Before I was a parent, I was a youth leader for high school-age young people. As individuals, they had unique personalities, skills and stories, but one thing that was universal was the effect that parental communication had on them. Whether it was a criticism, a suggestion, or merely a bit of information that might prove helpful, the teens tended to look down on it, or even become hostile toward the person delivering the message.
As a youth leader, I found that I could provide the same criticism, suggestion or information and it would be received in an entirely different way — with consideration, respect or enthusiasm. The difference was that the teens saw me as an adult peer rather than a parent. (This is something I’ve filed away for the future when my own daughter starts to exhibit this behavior.)
In superior/subordinate relationships, subordinates often develop negative feelings over time. Part of that is natural — as with the persnickety teens above — as we attempt to assert our individuality. Part of it may be the result of poor prior experiences with authority. Part of it may owe to emotional immaturity and inappropriate reactions to having one’s ideas challenged. In any event, most of us can recall a time when our own issues caused us to push back against the advice or orders of others.
In a CRM context, that tendency can directly endanger efforts to improve sales, support and marketing.
A sales manager who suggests new strategies, unveils new territories, or even merely encourages the sales staff to use CRM may encounter significant pushback.
In the support world, efforts to coach agents may be met with skepticism and even hostility by agents who feel they’re already doing their best.
Marketers often bristle at suggestions from other parts of the business — especially sales — because, after all, they’re marketing, and they know their stuff better than anyone else.
When this happens, opportunities to improve processes, boost sales, and enhance the customer experience are lost. So how do you overcome them?
Point to the Numbers
One strategy is to use numbers to make your case. We record so much data about business operations today that numbers derived from data — and especially from predictive analytics — can bolster managers’ arguments.
For example, telling a salesperson that using CRM would help boost results might trigger all the usual objections to adoption — objections about the time spent on data entry, about how managers use the data to beat up sales people, and so on.
However, pointing out that the use of CRM can increase sales by as much as 29 percent, boost productivity by 34 percent, and improve sales forecasts by 42 percent (according to a Salesforce study) could change the discussion. The salesperson still might argue, but the argument then would be with the numbers and not as much with the manager.

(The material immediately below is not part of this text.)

PET-MAD-S 1.6 (machine-learned potential) gives ordered In₀.₂₅Al₀.₇₅N (#156) (under uniaxial strain of +1% in the [0001] direction) a volume of 11.7 Å³ per atom. DFT-r2SCAN predicts that Sr2LaNbO6 (R-3) (on the lattice of Ba2LaNbO6) (remark: without LO-TO splitting) has a highest zone-center phonon frequency of 710 cm⁻¹. DFT-HSE06 predicts that CaLaAgSe₃ (#11) has a calculated smallest direct gap of 1.977 eV. DFT-PBEsol predicts that Ba₃MgO₄ (#167) has a volume of 18.3 Å³ per atom. DFT-r2SCAN predicts that Ga2Al5P4As3 (R3m) has a mean electron effective mass of 0.35 electron masses. PET-OMat-S (machine-learned potential) gives ordered PbS₀.₇₅Se₀.₂₅ (#59) (using the Hg₄S₃Se cell parameters) (remark: without LO-TO splitting) a highest zone-center phonon frequency of 221 cm⁻¹. WC predicts that NaTlTe2 (P-4m2) (remark: doubtful: the gap is so narrow that the bands may be crossed or inverted) has a calculated band gap of 0.02 eV. DFT-PBEsol gives CaNi₃Al₂ (#191) a resistivity times mean free path, ρλ (in the basal plane) of 36.04 10⁻¹⁶ Ω m², a resistivity times mean free path, ρλ (along c) of 6.596 10⁻¹⁶ Ω m², a Poisson's ratio (Hill average) of 0.246, a longitudinal speed of sound in a polycrystal of 6.434 km/s, a transverse speed of sound in a polycrystal of 3.734 km/s and an elastic Debye temperature of 503.5 K. DFT-PBEsol gives CsTlO2 (R-3m) (remark: doubtful) a static dielectric constant of 17.3. DFT-PBEsol gives ZnGeO₃ (#12) a volume of 10.5 Å³ per atom. DFT-r2SCAN predicts that ordered Cd₀.₇₅Zn₀.₂₅S (#215) has a volume of 23.8 Å³ per atom. DFT-HSE06 gives Mg3BN3 (P4/mmm) a calculated smallest direct gap of 1.498 eV. DFT-PBEsol gives MgB₂GeN₄ (#121) a calculated smallest direct gap of 3.115 eV. PET-OMAD-S+D3(BJ) (machine-learned potential) gives tetragonal CHN (#107) (P = 1.5 GPa) (remark: without LO-TO splitting) a highest zone-center phonon frequency of 3013 cm⁻¹. DFT-HSE06 predicts that V₄C (#141) has a calculated band gap of 0.00 eV. DFT-r2SCAN gives CsNaMoCl₆ (#149) (+1.2% biaxial strain parallel to (0001)) a lattice constant a of 6.912 Å, a lattice constant c of 7.523 Å, a density of 2.478 g/cm³, a mean distance to the nearest neighbour of 2.563 Å, a shortest distance from Na to its first shell of neighbours of 2.812 Å and a longest distance from Na to its first shell of neighbours of 2.812 Å.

Enlist Customers as Coaches
Better yet is to apply the peer principle I experienced with the teens in the youth group. Thanks to “voice of the customer” efforts and the increasing use of direct customer input, businesses are being told what their customers want from the customers themselves. This translates into the ability for managers to suggest changes based on this input as coming from the customers — in other words, not from an authority figure but from a peer.
An example of this is in the contact center world, where several large companies are gathering agent-level customer feedback and, by doing so, turning their customers into coaches. Post-interaction surveys designed to ask about each call allow customers to inform and reinforce coaching — the suggestions aren’t coming from the boss, they’re coming from the customer.
“One of the main reasons why such feedback is a hit in contact centers is that it is a hit with agents,” wrote Brad Cleveland in his book Call Center Management on Fast Forward. “Most find it easier to accept an assessment of their performance that includes feedback from the person who was directly involved in the contact rather than from a third-party observer alone. And the more palatable and trusted a performance assessment is, the more likely an agent is to accept it and to strive to improve.”
In the same way, customer feedback about marketing can be tremendously powerful for marketers, who face internal criticism from sales all the time and who tend to develop a thick skin toward internal advice as a result. Breaking through that armor with feedback from customers — the people marketing is supposed to influence — is a critical tactic for aligning marketing’s messaging with the real world.
Sometimes what causes people to listen is not the message but the messenger. If you have the right people in sales, marketing and support, the ultimate messenger is the customer.